◆ **Problem to work on**: Say how many lines below hold the word "density"; give the number by itself.

◆ **Dataset content**:
□ □ □ □ □

First-principles data

r2SCAN predicts that Co₂Ni₃Pt₅Cu₆ (P1) (P1 order with 41% unlike pairs) has a volume of 13 Å³ per atom.
HSE06+BSE gives ordered Mg₂Si₀.₅Ge₀.₅O₄ (F4̄3m) (+1.5% biaxial strain in the (001) plane) a BSE refractive index at 589 nm of 1.792.
r2SCAN predicts that ordered AlAs₀.₄Sb₀.₆ (R3m) has a computed minimum direct band gap of 0.819 eV.
r²SCAN+D3(BJ) predicts that SeO2 (P42/mbc) (+2.25% shear strain between [110] and [001]) has an absorption edge at α = 10 μm⁻¹ of 4.396 eV, a R at 589 nm of 13.26 %, a real refractive index (589 nm) of 2.145, an Im(ñ) at 589 nm of 0.000, a real refractive index (193 nm) of 1.953 and an Im(ñ) at 193 nm of 1.233. In the lab, unstrained SeO2 (P42/mbc) shows a refractive index of 1.76 (at 589 nm).
PBEsol predicts that SrLaAgSe₃ (C2/m) has a volume of 27 Å³ per atom.
LDA gives K₂Na₂PoTe (P4/nmm) a bulk modulus of 21 GPa.
rMS-RPBEl gives IrNi₅ (P6̄2m) (+0.75% biaxial strain in the (0001) plane) a N(E) within ~0.2 eV of E_F of 1.301 states/eV per atom, a near-E_F spin polarization of -57.50 % and a largest atomic spin magnetic moment of 0.805 μ_B.
RPA@r²SCAN gives W₂CoNi₂Si₄ (P3m1) a formation enthalpy of 0.1 eV/atom.
MACE-MPA-0 (machine-learned potential) predicts that RhAg₃Cu₄ (I4/mmm) has a volume of 15 Å³ per atom.
MACE-MPA-0 (machine-learned potential) gives Cs₃In₃As₂ (R3̄m) an arithmetic mean of the Voigt and Reuss shear moduli of 8.24 GPa, an isotropic Young's modulus in the Voigt–Reuss–Hill (VRH) scheme of 20.66 GPa, an elastic modulus C11 of 27.92 GPa, an elastic modulus C12 of 12.36 GPa, an elastic modulus C13 of 7.13 GPa and an elastic modulus C33 of 19.97 GPa.
BEEF-vdW gives TlSe-type In₀.₅Ga₀.₅Se (+0.8% uniaxial strain along [110]) an elastic strain energy of 0.128 meV atom⁻¹ and a uniaxial normal stress (compression negative) of 0.227 GPa.
rVV10 predicts that CO₂ phase III has a ΔE (vs. P42/mnm phase) of 0.60 meV atom⁻¹.
HSE06 predicts that Pb2ZnSTe2 (I4/mmm) has a computed minimum direct band gap of 1.603 eV.
r2SCAN predicts that Fe₆Pd₅Ni (Immm) has a N(E) within ~0.4 eV of E_F of 0.630 states/eV per atom, a near-E_F spin polarization of -59.02 % and a largest atomic spin magnetic moment of 3.230 μ_B.
r2SCAN predicts that MoPO₅ (C2/c) (at 8 GPa) (remark: doubtful) has a shortest center-to-vertex distance in the P coordination polyhedron of 1.514 angstrom.
HSE06 gives ordered BeSnP₁.₅Sb₀.₅ (C2) a CBM effective mass of 0.34 mₑ.
AM05 predicts that SnCl₂F (I4/mmm) has a formation enthalpy of -1.4 eV/atom.
r2SCAN gives alpha-TeVO₄ (+0.5% biaxial strain in the (100) plane) a longest V bond length in the first coordination shell of 2.080 angstrom and a lattice strain Δd/d_0 of the (100) planes of -0.365 %.
PBEsol gives PbHfO3 (R3c) an absorption edge at α = 10 μm⁻¹ of 3.429 eV, a R at 589 nm of 20.02 %, a real refractive index (589 nm) of 2.620, an Im(ñ) at 589 nm of 0.000, a real refractive index (193 nm) of 2.306 and an Im(ñ) at 193 nm of 1.980.
r2SCAN gives a freestanding sheet of ScSbSe₃ (-0.8% biaxial strain in its plane) (remark: doubtful) an EA of 5.1 eV.
r2SCAN gives Nb2Ti3V4 (P-3m1) a cell length a of 4.668 angstrom, a c of 7.441 angstrom, a density of 6.305 g/cm³ and a longest V bond length in the first coordination shell of 2.829 angstrom.
LDA predicts that Ba2LaSbO6 (R-3) (-1% biaxial strain in the (0001) plane) has a CBM effective mass of 0.62 mₑ.
SevenNet-0 (machine-learned potential) gives MgV₄Co₅ (P4/mmm) an elastic modulus C44 of 52.72 GPa and a Voigt-Reuss-Hill Poisson ratio ν_VRH of 0.413.
GFN1-xTB (tight binding) gives ordered ZrSe₂.₅S₀.₅ (Pm) (remark: doubtful: the gap is so narrow that the bands may be inverted) a hole effective mass (harmonic mean over directions) of 1.147 mₑ.
r2SCAN gives SnTiO3 (R-3c) a formation enthalpy of -2.4 eV/atom.
r²SCAN+rVV10 predicts that Ga₂S₃ (R3̄m) (at 4.5 GPa) (remark: doubtful: the gap is so narrow that the bands may be crossed or inverted) has a computed energy band gap of 0.1 eV. As measured, Ga2S3 (α) at ambient pressure has a band gap of 3.42 eV (77 K, transmission and reflectivity).
PBEsol predicts that CoAuAgIn (I4̄m2) (at 3 GPa) has a cell length a of 4.521 angstrom, a c of 6.146 angstrom, a density of 12.65 g/cm³, a mean NN distance of 2.733 angstrom, a shortest center-to-vertex distance in the In coordination polyhedron of 2.733 angstrom and a longest In bond length in the first coordination shell of 3.197 angstrom.
HSE06 predicts that Hf₆MnAsP (P6̄) (no spin) (remark: doubtful: it includes the strain energy of another functional's geometry) has a total energy relative to the ferromagnetically initialized calculation of 683.6 meV per Mn atom.
N12 predicts that URhGa (P-62m) has a magnetic moment of 0.6 μ_B/atom. In experiments on it, the saturation moment per atom is 0.39 μB (1.8 K, spontaneous magnetisation along c).
AM05 predicts that FeAl6Ge2 (P-62m) has a N(E) within ~0.2 eV of E_F of 0.285 states/eV per atom.
PBEsol predicts that HfZrSnO₆ (I4mm) has a hole effective mass (harmonic mean over directions) of 0.886 mₑ.
vdW-DF3-opt2 gives ordered Hf₀.₅Zr₀.₅S (Pmma) a volume of 17 Å³ per atom.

□ □ □ □ □

◆ **Response area**: 2